━━ Text segment

Ageing is a topic of the future

The Volkswagen Foundation provides almost 1.3 m euros in funding for a joint research project between FAU and the University of Jena

How do people deal with ageing and their future life? Which impact do factors such as the social framework (age restrictions, availability of care services) and expected changes have in an ageing society? Researchers from Friedrich-Alexander-Universität Erlangen-Nürnberg (FAU) and the Friedrich-Schiller-Universität Jena (FSU) pursue these questions in their joint research project ‘The future of age(ing)’. The Volkswagen Foundation provides almost 1.3 million in funding which has created six jobs. The project involves three research groups from the US and Hong Kong. The kick-off workshop will take place in Jena on 14 August.

Will there still be room for professional development in my job when I’m older? Who will take care of me when I’m old? How would I like to live when I’m old? Only a few years ago, these questions were mainly relevant to people over 50. With increasing life expectancy, societies in industrial countries are ageing. This means that the individual and social challenges of a long life are more evident and young people are starting to show an interest as they need to prepare for a longer working life and the possibility of not being able to rely on social welfare for care in later life. Three research teams from the Friedrich-Schiller-Universität Jena and Friedrich-Alexander-Universität Erlangen-Nürnberg aim to study how people of different ages think about ageing and old age and how this impacts on their readiness to make provisions for either themselves or future generations.

However, thinking about old age and making provisions for the future is not exclusively a questions of age: our perception of age and age-related changes starts in early childhood. Not only does our understanding of age influence our perception and our way of dealing with older people but it also affects our expectations and attitudes towards our own ageing. It also steers our activities and plans we make to prepare ourselves for life in old age. Despite the existence of common, all but universally shared stereotypes, individual conceptions of old age differ very much. If we want to understand and explain differences in behaviour, for instance with regard to making provisions, it is important to identify and understand individual concepts of old age. Making provisions, the researchers assume, is in important topic at any age. This does not only include financial provisions but also provisions for care in old age, accommodation and living arrangements.

━━━━

● **Brief A**:
Using the text on ageing research, give a short reply to each of these.
(i) On what date is the kick-off workshop due to take place in Jena?
(ii) To people over what age were the questions about later life mainly relevant only a few years ago?
(iii) When in life does our perception of age and age-related changes start?
● **Brief B**:
Decide whether each statement below agrees with the text on ageing research, answering yes or no and quoting the words of the text that settle it.
(i) The funding has created ten jobs.
(ii) Societies in industrial countries are ageing.
(iii) Individual conceptions of old age are nearly identical.

━━ Data section

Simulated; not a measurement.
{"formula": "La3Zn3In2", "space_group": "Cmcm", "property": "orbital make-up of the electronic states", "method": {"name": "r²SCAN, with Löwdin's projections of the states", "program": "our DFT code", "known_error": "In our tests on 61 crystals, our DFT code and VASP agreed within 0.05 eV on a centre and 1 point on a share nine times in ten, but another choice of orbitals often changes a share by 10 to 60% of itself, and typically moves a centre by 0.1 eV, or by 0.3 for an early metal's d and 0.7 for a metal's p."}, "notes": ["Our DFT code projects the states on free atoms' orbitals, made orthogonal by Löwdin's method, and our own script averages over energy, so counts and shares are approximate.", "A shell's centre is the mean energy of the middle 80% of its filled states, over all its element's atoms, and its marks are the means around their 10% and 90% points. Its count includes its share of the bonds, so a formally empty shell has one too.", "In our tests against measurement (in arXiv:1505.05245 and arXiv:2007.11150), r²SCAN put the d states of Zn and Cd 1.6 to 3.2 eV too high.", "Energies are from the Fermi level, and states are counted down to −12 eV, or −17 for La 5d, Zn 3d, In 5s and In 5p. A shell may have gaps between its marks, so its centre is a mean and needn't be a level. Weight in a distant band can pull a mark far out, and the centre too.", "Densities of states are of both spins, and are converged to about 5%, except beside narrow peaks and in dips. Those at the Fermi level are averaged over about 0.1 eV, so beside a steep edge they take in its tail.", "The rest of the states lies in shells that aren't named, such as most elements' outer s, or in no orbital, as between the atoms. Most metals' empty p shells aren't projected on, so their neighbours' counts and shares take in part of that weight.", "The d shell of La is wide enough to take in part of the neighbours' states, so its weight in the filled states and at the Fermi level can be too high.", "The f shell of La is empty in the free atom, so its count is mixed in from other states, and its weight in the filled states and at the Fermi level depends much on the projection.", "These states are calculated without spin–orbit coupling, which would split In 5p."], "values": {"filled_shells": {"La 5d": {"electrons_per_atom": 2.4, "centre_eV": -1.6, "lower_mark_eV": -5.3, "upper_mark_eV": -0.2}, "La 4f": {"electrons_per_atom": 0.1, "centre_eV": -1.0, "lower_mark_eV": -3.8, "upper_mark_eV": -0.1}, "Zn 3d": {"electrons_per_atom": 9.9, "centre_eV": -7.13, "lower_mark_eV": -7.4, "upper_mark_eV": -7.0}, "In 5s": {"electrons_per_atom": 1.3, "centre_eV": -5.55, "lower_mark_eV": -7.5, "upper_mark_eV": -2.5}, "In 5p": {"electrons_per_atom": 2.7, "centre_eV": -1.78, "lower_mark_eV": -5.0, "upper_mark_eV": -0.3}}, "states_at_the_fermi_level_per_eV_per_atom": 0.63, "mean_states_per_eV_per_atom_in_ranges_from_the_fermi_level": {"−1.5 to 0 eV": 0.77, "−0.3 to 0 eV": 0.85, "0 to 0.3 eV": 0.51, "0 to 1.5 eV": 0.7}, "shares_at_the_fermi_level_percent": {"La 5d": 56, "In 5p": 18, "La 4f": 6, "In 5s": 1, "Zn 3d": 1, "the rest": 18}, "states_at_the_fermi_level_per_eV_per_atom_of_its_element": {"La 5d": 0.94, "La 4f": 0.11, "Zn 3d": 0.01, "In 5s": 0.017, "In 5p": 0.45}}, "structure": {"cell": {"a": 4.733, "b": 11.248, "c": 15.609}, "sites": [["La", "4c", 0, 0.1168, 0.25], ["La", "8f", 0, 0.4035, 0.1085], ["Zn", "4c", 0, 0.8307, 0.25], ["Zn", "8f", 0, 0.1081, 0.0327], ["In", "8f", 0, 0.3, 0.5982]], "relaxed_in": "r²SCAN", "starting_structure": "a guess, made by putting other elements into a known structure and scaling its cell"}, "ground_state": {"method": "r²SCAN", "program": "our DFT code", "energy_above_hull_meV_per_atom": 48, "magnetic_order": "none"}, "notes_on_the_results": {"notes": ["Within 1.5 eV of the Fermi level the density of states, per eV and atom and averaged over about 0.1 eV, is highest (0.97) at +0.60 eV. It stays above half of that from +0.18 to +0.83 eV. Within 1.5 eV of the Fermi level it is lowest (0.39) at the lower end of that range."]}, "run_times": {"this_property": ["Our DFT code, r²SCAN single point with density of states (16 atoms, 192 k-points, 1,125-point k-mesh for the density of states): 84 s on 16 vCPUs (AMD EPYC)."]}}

━━━━

● **Result A**:
(i) The kick-off workshop is due to take place on 14 August.
(ii) They were mainly relevant to people over 50.
(iii) It starts in early childhood.

● **Result B**:
(i) No: "which has created six jobs".
(ii) Yes: "societies in industrial countries are ageing".
(iii) No: "individual conceptions of old age differ very much".